Find some upper and lower bounds for the integral
$\int_0^1 f(x)dx$
given that $$f:\mathbb R\mapsto\mathbb R$$ is continuous, increasing, and that $$f(f(x))=e^x$$.

This is an interesting problem that I came up with while investigating half-exponential functions. I last investigated this type of function in this post about fractional iterates of functions, and I posed this puzzle to the users of Math Stack Exchange. In this short post, I will present my original solution to the problem.

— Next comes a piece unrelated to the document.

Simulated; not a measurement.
{"subject": "A step of wet etching: the Si–O bond of Si(OSiH₃)₂(CH₃)–OSiH₃, attacked in water by water, helped by NH₃, with 3 further water molecules", "context": "The cluster is a free molecule that stands for one site of a low-k organosilicate, with no lattice to hold it. The etchant is met in ammonia and the SC-1 clean. Clusters and etchants are crossed systematically, so this needn't be a workable etch, and one step's rate isn't a film's etch rate.", "cluster_smiles": "C[Si:1](O[SiH3])(O[SiH3])[O:2][SiH3]", "etchant_smiles": "[OH2:3].N", "numbered_atoms": "1 is the centre, 2 leaves it, and 3 or an atom like it attacks. Protons on N, O, S and halogens are free to move, so the names are of the starting forms.", "total_charge": 0, "method": {"search": "A learned potential (OrbMol-v2), with a correction for the solvent that we fitted to DFT, searched at random for the complexes, intermediates and saddles, with protons passing directly or by way of the other molecules. It kept only paths on which the named etchant breaks the named bond, though a water may bind the centre too, and which leave the cluster's other bonds whole. So an attack by another of the molecules, on another bond or on a capping group may be faster. Most of that search ran on a quicker network that we taught to copy the potential, which then refined the lowest. All structures are closed shells, so no path by way of radicals, or of the solid's own electrons and holes, was searched.", "structures_and_vibrations": "B3LYP-D4 in PySCF, in a C-PCM continuum of water with SMD's radii (but at least 2 Å for metals), then converged the lowest candidates, followed each saddle downhill to both its ends by relaxations in short steps, and gave the vibrations, by differences of its forces. Its basis is def2-SVP on H to F, and def2-TZVP on heavier atoms without the main groups' f functions, with diffuse functions on N, chalcogens and halogens. Every structure, vibration and energy here is from DFT or beyond. B3LYP-D4 can misjudge two unlike saddles by 30 kJ/mol against ωB97M-V, so one that it passed over may be lower in that method.", "energies": "Final energies are single points by PySCF, in the def2-TZVPD basis with density fitting, in SMD's continuum of water at 25 °C, with SMD18's radii for Br and I and at least 2 Å for each metal. Elements past Kr have def2's scalar-relativistic core potentials, and there is no other relativity, no spin–orbit coupling and no counterpoise correction. The second continuum is C-PCM, with 1.2 times the van der Waals radii (1.32 Å for H, and at least 2.4 Å for metals) and no surface tensions. The values in a vacuum are on the same structures. There most ions with two or more negative charges don't bind their last electrons, which only the basis holds in. CCSD(T) is a composite estimate of its basis limit in a vacuum, with ωB97M-V's solvation energy added: Hartree–Fock in quadruple zeta, MP2's correlation extrapolated from triple and quadruple zeta (both by PySCF), and Psi4's DLPNO-CCSD(T) less its local MP2 in triple zeta, with its normal cut-offs, but for a tight one on pairs and looser ones on triples. The bases are jun-cc-pV(n+d)Z for H, B to F and Al to Cl, cc-pwCVnZ for the d block, and aug-cc-pwCVnZ less its highest diffuse shell for the heavier p block, with core potentials from Cu on. The d block's outer cores and the heavier p block's d shells are correlated, and other cores are frozen. On 14 small reactions of ours, the local approximation was 0.014 eV (0.6% of their mean size) from canonical CCSD(T) on average, and at most 0.04 eV (3%), and bound every complex a little too weakly.", "charges_and_bond_orders": "Charges, Wiberg's bond orders (both in intrinsic atomic orbitals) and frontier levels are ωB97M-V's in SMD. Atoms are numbered by their lines in that point's own structure, and angles are in degrees.", "free_energies": "A free energy adds to each method's energy the zero-point and thermal terms of a rigid rotor and harmonic oscillator, with Grimme's free-rotor entropy for soft modes, at 1 mol/L. Each state is the lowest arrangement that was found for it, with no symmetry number or entropy of conformers, so values are for one bond. Changes of conformer and of hydrogen bonds, the moves of protons away from an intermediate's centre or within the reactants' and products' complexes, and a metal's uptake of water are all taken to be fast.", "barriers_and_rates": "The barrier is the largest rise in free energy along the path, from the separate reactants, their complex, or any intermediate that is reached before that rise's top. B3LYP-D4, with estimated thermal terms, judges which minima off the path are so reached, and in a few cases in 1,000 a near tie there changes the barrier by 10 to 40 kJ/mol. Rates are Eyring's, with no tunnelling or recrossing. The continuum is that of pure water at 25 °C at every temperature, which is a rough stand-in for a hot or concentrated bath, and its own entropy is counted in the energy. Bringing molecules together costs a gas's entropy here, so a barrier from the separate reactants probably grows too fast with temperature, by roughly 15 kJ/mol in 100 K, and these rates give no reliable activation energy."}, "known_errors": "These calculations missed their check against measurements, in every method. On 31 measured rates of molecules in water, ωB97M-V's barriers are 14 kJ/mol (18%) off on average, which is over a hundredfold in rate. It orders 50 of 53 clearly different pairs of molecules' rates rightly, but its differences are about as far off as the measured ones are large. Against 19 etch rates of Si, Ge and their compounds, each taken as one site's barrier, it's 29 kJ/mol (31%) off, and orders only 16 of 21 clear pairs rightly, so it doesn't predict selectivities. Its 22 activation energies are 30 kJ/mol (51%) too low on average. No molecule tested an oxidation, fluoride's attack on Si, or any bond of Si or Ge but Si–O, and nothing tested HfO₂, ZrO₂, a low-k film or any III–V compound but AlN. For Si–O bonds, ωB97M-V's barriers are 13 kJ/mol (19%) too high on average for four methylsiloxanes with H₃O⁺ and OH⁻, but 31 (31%) too low against six etch rates of silica. Water's own path also runs in such a bath, so a barrier above water's doesn't mean that this etchant slows the step. In our own tests, three new searches in place of the one, with a slightly earlier way of choosing the path, moved 102 barriers by 4 kJ/mol (6%) on average, 13 of them by over 10, and by at most 26. Converging and vibrating the structures again in a triple-zeta basis on every atom moved 21 smaller cases' barriers by 1.2 kJ/mol (1.4%) on average, and by at most 4. The forces leave out the grid's response. Adding it, on a finer grid, moved 34 structures' free energies by 0.3 kJ/mol on average (0.4% of a typical barrier), and by at most 3.", "separate_reactants": {"about": "The zero of every level is the cluster alone at 1 mol/L, and the etchant together with its waters at 1 mol/L, each in the continuum.", "cluster": {"centre": "Si2", "centre's_charge": 1.84, "centre's_neighbours": [{"atoms": "Si2–O7", "group": "O(Si), which leaves", "length_ang": 1.637, "bond_order": 0.72, "charge": -1.01, "hydrogen_bonds_accepted": 0}, {"atoms": "Si2–C1", "group": "CH₃", "length_ang": 1.834, "bond_order": 0.82, "charge": -0.93, "angle_from_the_leaving_atom": 111}, {"atoms": "Si2–O3", "group": "O(Si)", "length_ang": 1.637, "bond_order": 0.72, "charge": -1.01, "hydrogen_bonds_accepted": 0, "angle_from_the_leaving_atom": 108}, {"atoms": "Si2–O5", "group": "O(Si)", "length_ang": 1.637, "bond_order": 0.72, "charge": -1.01, "hydrogen_bonds_accepted": 0, "angle_from_the_leaving_atom": 108}], "highest_filled_eV": -10.901, "lowest_empty_eV": 0.839}, "etchant_with_its_waters": {"molecules": "NH₃ + 4 H₂O", "highest_filled_eV": -10.638, "imaginary_modes_counted_as_real_per_cm": ["34i"]}}, "mechanism": "associative: the centre takes a new group, and the bond breaks afterwards", "lowest_path_found": [{"point": "the reactants' complex", "molecules": "Si₄CH₁₂O₃ + NH₃ + 4 H₂O", "free_energy_at_25_C_kJ_per_mol": {"ωB97M-V": 33.4, "PBE0-D3(BJ)": 31.3, "r²SCAN-D4": 31.3, "LC-ωPBE-D3(BJ)": 31.3, "ωB97M-V in C-PCM": 44.2}, "energy_without_thermal_terms_by_ωB97M-V_kJ_per_mol": -35.0, "centre": "Si2", "centre's_charge": 1.83, "centre's_neighbours": [{"atoms": "Si2–O7", "group": "O(Si), which leaves", "length_ang": 1.635, "bond_order": 0.73, "charge": -1.0, "hydrogen_bonds_accepted": 0}, {"atoms": "Si2–C1", "group": "CH₃", "length_ang": 1.835, "bond_order": 0.82, "charge": -0.93, "angle_from_the_leaving_atom": 111}, {"atoms": "Si2–O3", "group": "O(Si)", "length_ang": 1.632, "bond_order": 0.73, "charge": -1.01, "hydrogen_bonds_accepted": 0, "angle_from_the_leaving_atom": 109}, {"atoms": "Si2–O5", "group": "O(Si)", "length_ang": 1.646, "bond_order": 0.7, "charge": -1.0, "hydrogen_bonds_accepted": 1, "angle_from_the_leaving_atom": 108}]}, {"point": "saddle 1", "what": "Between the two ends of its descents, Si2–O13 forms and H35 moves from O13 to N10.", "unstable_mode_per_cm": "788i", "that_mode_mostly_changes": ["N10–H35", "O13–H35"], "free_energy_at_25_C_kJ_per_mol": {"ωB97M-V": 68.6, "PBE0-D3(BJ)": 67.4, "r²SCAN-D4": 58.2, "LC-ωPBE-D3(BJ)": 66.0, "ωB97M-V in C-PCM": 72.2}, "energy_without_thermal_terms_by_ωB97M-V_kJ_per_mol": 2.9, "centre": "Si2", "centre's_charge": 1.75, "centre's_neighbours": [{"atoms": "Si2–O7", "group": "O(Si), which leaves", "length_ang": 1.682, "bond_order": 0.68, "charge": -1.01, "hydrogen_bonds_accepted": 0}, {"atoms": "Si2–C1", "group": "CH₃", "length_ang": 1.874, "bond_order": 0.78, "charge": -0.91, "angle_from_the_leaving_atom": 121}, {"atoms": "Si2–O3", "group": "O(Si)", "length_ang": 1.679, "bond_order": 0.68, "charge": -1.01, "hydrogen_bonds_accepted": 0, "angle_from_the_leaving_atom": 117}, {"atoms": "Si2–O5", "group": "O(Si)", "length_ang": 1.776, "bond_order": 0.52, "charge": -1.02, "hydrogen_bonds_accepted": 0, "angle_from_the_leaving_atom": 91}, {"atoms": "Si2–O13", "group": "OH₂", "length_ang": 1.902, "bond_order": 0.41, "charge": -0.75, "hydrogen_bonds_accepted": 1, "angle_from_the_leaving_atom": 87}], "other_changing_bonds": [{"atoms": "N10–H35", "length_ang": 1.311, "bond_order": 0.42}, {"atoms": "O13–H35", "length_ang": 1.194, "bond_order": 0.44}], "other_imaginary_modes_counted_as_real_per_cm": ["41i"]}, {"point": "intermediate 1", "what": "an adduct", "molecules": "Si₄CH₁₃O₄⁻ + NH₄⁺ + 3 H₂O", "free_energy_at_25_C_kJ_per_mol": {"ωB97M-V": 55.8, "PBE0-D3(BJ)": 58.4, "r²SCAN-D4": 51.3, "LC-ωPBE-D3(BJ)": 55.9, "ωB97M-V in C-PCM": 59.8}, "energy_without_thermal_terms_by_ωB97M-V_kJ_per_mol": -28.0, "centre": "Si2", "centre's_charge": 1.75, "centre's_neighbours": [{"atoms": "Si2–O7", "group": "O(Si), which leaves", "length_ang": 1.821, "bond_order": 0.49, "charge": -1.01, "hydrogen_bonds_accepted": 1}, {"atoms": "Si2–C1", "group": "CH₃", "length_ang": 1.875, "bond_order": 0.77, "charge": -0.91, "angle_from_the_leaving_atom": 93}, {"atoms": "Si2–O3", "group": "O(Si)", "length_ang": 1.818, "bond_order": 0.49, "charge": -1.02, "hydrogen_bonds_accepted": 1, "angle_from_the_leaving_atom": 173}, {"atoms": "Si2–O5", "group": "O(Si)", "length_ang": 1.687, "bond_order": 0.65, "charge": -1.0, "hydrogen_bonds_accepted": 0, "angle_from_the_leaving_atom": 89}, {"atoms": "Si2–O11", "group": "OH", "length_ang": 1.708, "bond_order": 0.67, "charge": -0.87, "hydrogen_bonds_accepted": 1, "angle_from_the_leaving_atom": 88}]}, {"point": "saddle 2", "what": "Between the two ends of its descents, Si2–O7 breaks.", "unstable_mode_per_cm": "125i", "that_mode_mostly_changes": ["Si2–O7"], "free_energy_at_25_C_kJ_per_mol": {"ωB97M-V": 75.0, "PBE0-D3(BJ)": 75.1, "r²SCAN-D4": 66.9, "LC-ωPBE-D3(BJ)": 76.7, "ωB97M-V in C-PCM": 80.5}, "energy_without_thermal_terms_by_ωB97M-V_kJ_per_mol": -6.8, "centre": "Si2", "centre's_charge": 1.77, "centre's_neighbours": [{"atoms": "Si2–O7", "group": "O(Si), which leaves", "length_ang": 2.287, "bond_order": 0.22, "charge": -1.02, "hydrogen_bonds_accepted": 2}, {"atoms": "Si2–C1", "group": "CH₃", "length_ang": 1.858, "bond_order": 0.81, "charge": -0.91, "angle_from_the_leaving_atom": 84}, {"atoms": "Si2–O3", "group": "O(Si)", "length_ang": 1.707, "bond_order": 0.61, "charge": -1.02, "hydrogen_bonds_accepted": 0, "angle_from_the_leaving_atom": 174}, {"atoms": "Si2–O5", "group": "O(Si)", "length_ang": 1.661, "bond_order": 0.69, "charge": -1.01, "hydrogen_bonds_accepted": 0, "angle_from_the_leaving_atom": 80}, {"atoms": "Si2–O11", "group": "OH", "length_ang": 1.668, "bond_order": 0.72, "charge": -0.88, "hydrogen_bonds_accepted": 1, "angle_from_the_leaving_atom": 83}]}, {"point": "the products' complex", "molecules": "Si₃CH₉O₃⁻ + SiH₄O + NH₄⁺ + 3 H₂O", "free_energy_at_25_C_kJ_per_mol":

As I showed in the previous post, the function $$f(x)$$ must be bounded above by $$e^x$$ and below by $$x$$ for all $$x\in\mathbb R$$. This implies that $$0\lt f(0)\lt 1$$. For convenience, I will let $$f_0=f(0)$$. To solve the problem, I will first split up the integral in question into
$\int_0^1 f(x)dx=\int_0^{f_0} f(x)dx+\int_{f_0}^1 f(x)dx$
Now, by making the substitution $$x\to f(x)$$ and using integration by parts in the second integral, we see that
\begin{align} I:=\int_{f_0}^1 f(x)dx &=\int_{0}^{f^{-1}(1)} f(f(x))f'(x)dx\\ &=\int_{0}^{f_0} e^xf'(x)dx\\ &=\big[e^xf(x)\big]_0^{f_0}-\int_{0}^{f_0} e^xf(x)dx\\ &=e^{f_0}-f_0-\int_{0}^{f_0} e^xf(x)dx\\ \end{align}
and so our original integral is equal to
$I=e^{f_0}-f_0-\int_0^{f_0} (e^x-1)f(x)dx\tag{1}$
Now consider the following integral:
$\int_0^{f_0} (e^x-1)f(x)dx$
It is always positive, because of the previously mentioned bounds for $$f$$. Furthermore, since $$f$$ is increasing, for all $$x\in [0,f_0]$$, we have that $$f(x)\in [f_0,1]$$. Thus, we have that
$f_0\int_0^{f_0} (e^x-1)dx\lt\int_0^{f_0} (e^x-1)f(x)dx\lt \int_0^{f_0} (e^x-1)dx$
…or, after simplifying the integrals in the upper and lower bounds,
$f_0e^{f_0}-f_0^2-f_0\lt\int_0^{f_0} (e^x-1)f(x)dx\lt e^{f_0}-f_0-1$
By combining this inequality with equation (1), we have that
$1 \lt I\lt (1-f_0)e^{f_0}+f_0^2$
It can be shown using basic calculus that for all $$x\in [0,1]$$, the quantity $$(1-x)e^x+x^2$$ is always less than or equal to $$\ln^2(2)-2\ln(2)+2\approx 1.0942$$. Thus, since $$f_0\in [0,1]$$, we have that
$1 \lt I\lt \ln^2(2)-2\ln(2)+2$
Not only are these bounds correct, but they are also the best possible bounds, in that there exist functions $$f$$ making the integral arbitrarily close to $$1$$ or $$\ln^2(2)-2\ln(2)+2$$. In order to make the integral arbitrarily close to $$1$$, one need only choose a function $$f(x)$$ such that $$f(0)$$ is arbitrarily close to $$1$$, and such that $$f(x)$$ is arbitrarily close to $$1$$ for $$x\in [0,f(0)]$$, so that the graph of $$f$$ for $$0\le x\le 1$$ looks very much like a horizontal line segment. Similarly, to make $$I$$ arbitrarily close to $$\ln^2(2)-2\ln(2)+2$$, one should choose $$f$$ such that $$f(0)=\ln(2)$$ and such that $$f(x)$$ is very close to $$\ln(2)$$ for $$x\in [0,\ln(2)]$$.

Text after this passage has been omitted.